▸ **Assignment**: According to the text section on TensorFlow Image Models, which library has to be installed separately in order to load pretrained weights?

▸ **Text section**:
* * * * * * * * *

TensorFlow port of PyTorch Image Models (timm) - image models with pretrained weights

These details have not been verified by PyPI

Project links

Project description

TensorFlow Image Models

Test Status

Introduction
Usage
Models
Profiling
License

Introduction

TensorFlow Image Models (tfimm) is a collection of image models with pretrained weights, obtained by porting architectures from timm to TensorFlow. The hope is that the number of available architectures will grow over time. For now, it contains vision transformers (ViT, DeiT, CaiT, PVT and Swin Transformers), MLP-Mixer models (MLP-Mixer, ResMLP, gMLP, PoolFormer and ConvMixer) and various ResNet flavours (ResNet, ResNeXt, ECA-ResNet, SE-ResNet) as well as the recent ConvNeXt.

This work would not have been possible wihout Ross Wightman's timm library and the work on PyTorch/TensorFlow interoperability in HuggingFace's transformer repository. I tried to make sure all source material is acknowledged. Please let me know if I have missed something.

Usage

Installation

The package can be installed via pip,

pip install tfimm

To load pretrained weights, timm needs to be installed separately.

Creating models

To load pretrained models use

import tfimm

model = tfimm.create_model("vit_tiny_patch16_224", pretrained="timm")

We can list available models with pretrained weights via

import tfimm

print(tfimm.list_models(pretrained="timm"))

Most models are pretrained on ImageNet or ImageNet-21k. If we want to use them for other tasks we need to change the number of classes in the classifier or remove the classifier altogether. We can do this by setting the nb_classes parameter in create_model. If nb_classes=0, the model will have no classification layer. If nb_classes is set to a value different from the default model config, the classification layer will be randomly initialized, while all other weights will be copied from the pretrained model.

* * * * * * * * *

▸ **Dataset content**:
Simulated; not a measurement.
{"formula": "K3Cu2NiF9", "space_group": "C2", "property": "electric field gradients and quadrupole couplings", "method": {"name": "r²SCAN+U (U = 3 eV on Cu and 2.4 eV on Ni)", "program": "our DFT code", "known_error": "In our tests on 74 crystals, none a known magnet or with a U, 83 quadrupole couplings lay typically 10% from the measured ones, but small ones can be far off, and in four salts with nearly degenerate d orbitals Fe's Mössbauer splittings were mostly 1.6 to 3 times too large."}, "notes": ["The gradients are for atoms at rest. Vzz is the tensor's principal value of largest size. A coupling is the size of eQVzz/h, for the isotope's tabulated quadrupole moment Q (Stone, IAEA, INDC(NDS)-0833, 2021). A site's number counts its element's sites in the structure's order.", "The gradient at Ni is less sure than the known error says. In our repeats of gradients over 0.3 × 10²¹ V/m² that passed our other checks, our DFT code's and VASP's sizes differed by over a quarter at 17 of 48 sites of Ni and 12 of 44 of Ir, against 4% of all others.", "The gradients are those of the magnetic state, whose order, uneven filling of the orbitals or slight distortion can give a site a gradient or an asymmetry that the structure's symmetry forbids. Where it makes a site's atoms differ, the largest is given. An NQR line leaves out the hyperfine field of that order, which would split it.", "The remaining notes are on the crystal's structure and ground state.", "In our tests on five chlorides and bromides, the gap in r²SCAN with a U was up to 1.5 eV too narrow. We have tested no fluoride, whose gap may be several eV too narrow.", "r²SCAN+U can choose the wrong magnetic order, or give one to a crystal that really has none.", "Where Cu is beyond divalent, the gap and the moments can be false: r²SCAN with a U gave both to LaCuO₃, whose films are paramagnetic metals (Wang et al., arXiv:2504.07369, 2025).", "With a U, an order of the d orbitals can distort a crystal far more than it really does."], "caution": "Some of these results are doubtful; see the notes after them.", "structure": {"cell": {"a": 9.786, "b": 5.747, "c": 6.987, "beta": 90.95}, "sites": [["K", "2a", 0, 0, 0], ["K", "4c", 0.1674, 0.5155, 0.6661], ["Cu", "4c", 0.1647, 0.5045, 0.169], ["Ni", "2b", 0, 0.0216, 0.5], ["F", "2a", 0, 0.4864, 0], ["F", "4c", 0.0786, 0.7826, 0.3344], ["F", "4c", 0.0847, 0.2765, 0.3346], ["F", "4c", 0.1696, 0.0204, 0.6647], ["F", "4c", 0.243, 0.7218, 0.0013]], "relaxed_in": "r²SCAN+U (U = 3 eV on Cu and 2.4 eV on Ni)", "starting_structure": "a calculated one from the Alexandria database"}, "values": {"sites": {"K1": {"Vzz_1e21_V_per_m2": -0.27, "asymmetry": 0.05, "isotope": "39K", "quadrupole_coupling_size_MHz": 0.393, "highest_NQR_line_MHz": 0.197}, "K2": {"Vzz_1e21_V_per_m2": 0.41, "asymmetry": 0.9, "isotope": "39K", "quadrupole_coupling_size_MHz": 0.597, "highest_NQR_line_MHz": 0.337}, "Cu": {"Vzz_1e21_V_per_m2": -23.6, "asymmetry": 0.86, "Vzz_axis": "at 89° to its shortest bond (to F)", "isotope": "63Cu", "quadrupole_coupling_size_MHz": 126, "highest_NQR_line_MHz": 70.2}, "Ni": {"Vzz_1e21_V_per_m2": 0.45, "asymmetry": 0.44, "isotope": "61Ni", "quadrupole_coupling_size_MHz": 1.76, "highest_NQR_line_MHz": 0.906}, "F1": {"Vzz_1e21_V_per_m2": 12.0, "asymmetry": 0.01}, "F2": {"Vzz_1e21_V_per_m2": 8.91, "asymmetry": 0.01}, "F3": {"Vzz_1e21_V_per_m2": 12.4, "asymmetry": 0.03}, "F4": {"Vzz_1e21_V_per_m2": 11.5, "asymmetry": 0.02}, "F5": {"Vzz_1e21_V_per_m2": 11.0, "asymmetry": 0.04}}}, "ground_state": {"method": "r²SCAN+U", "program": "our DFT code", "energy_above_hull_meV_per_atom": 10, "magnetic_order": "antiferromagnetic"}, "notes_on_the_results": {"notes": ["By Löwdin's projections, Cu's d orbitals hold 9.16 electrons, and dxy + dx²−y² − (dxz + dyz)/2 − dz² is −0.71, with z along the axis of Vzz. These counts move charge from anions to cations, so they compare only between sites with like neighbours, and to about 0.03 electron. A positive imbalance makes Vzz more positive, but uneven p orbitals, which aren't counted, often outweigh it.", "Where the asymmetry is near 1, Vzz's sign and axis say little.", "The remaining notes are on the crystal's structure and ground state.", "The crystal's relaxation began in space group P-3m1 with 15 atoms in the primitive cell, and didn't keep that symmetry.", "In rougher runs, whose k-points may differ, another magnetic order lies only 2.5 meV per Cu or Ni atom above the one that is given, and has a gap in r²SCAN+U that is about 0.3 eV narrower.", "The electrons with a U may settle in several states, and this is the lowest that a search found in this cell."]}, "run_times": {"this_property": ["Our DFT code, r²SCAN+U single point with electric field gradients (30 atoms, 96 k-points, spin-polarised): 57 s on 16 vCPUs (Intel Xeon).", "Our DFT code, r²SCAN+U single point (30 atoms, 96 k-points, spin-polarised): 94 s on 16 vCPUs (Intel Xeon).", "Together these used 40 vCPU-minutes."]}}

* * * * * * * * *

▸ **Response to this exercise**: timm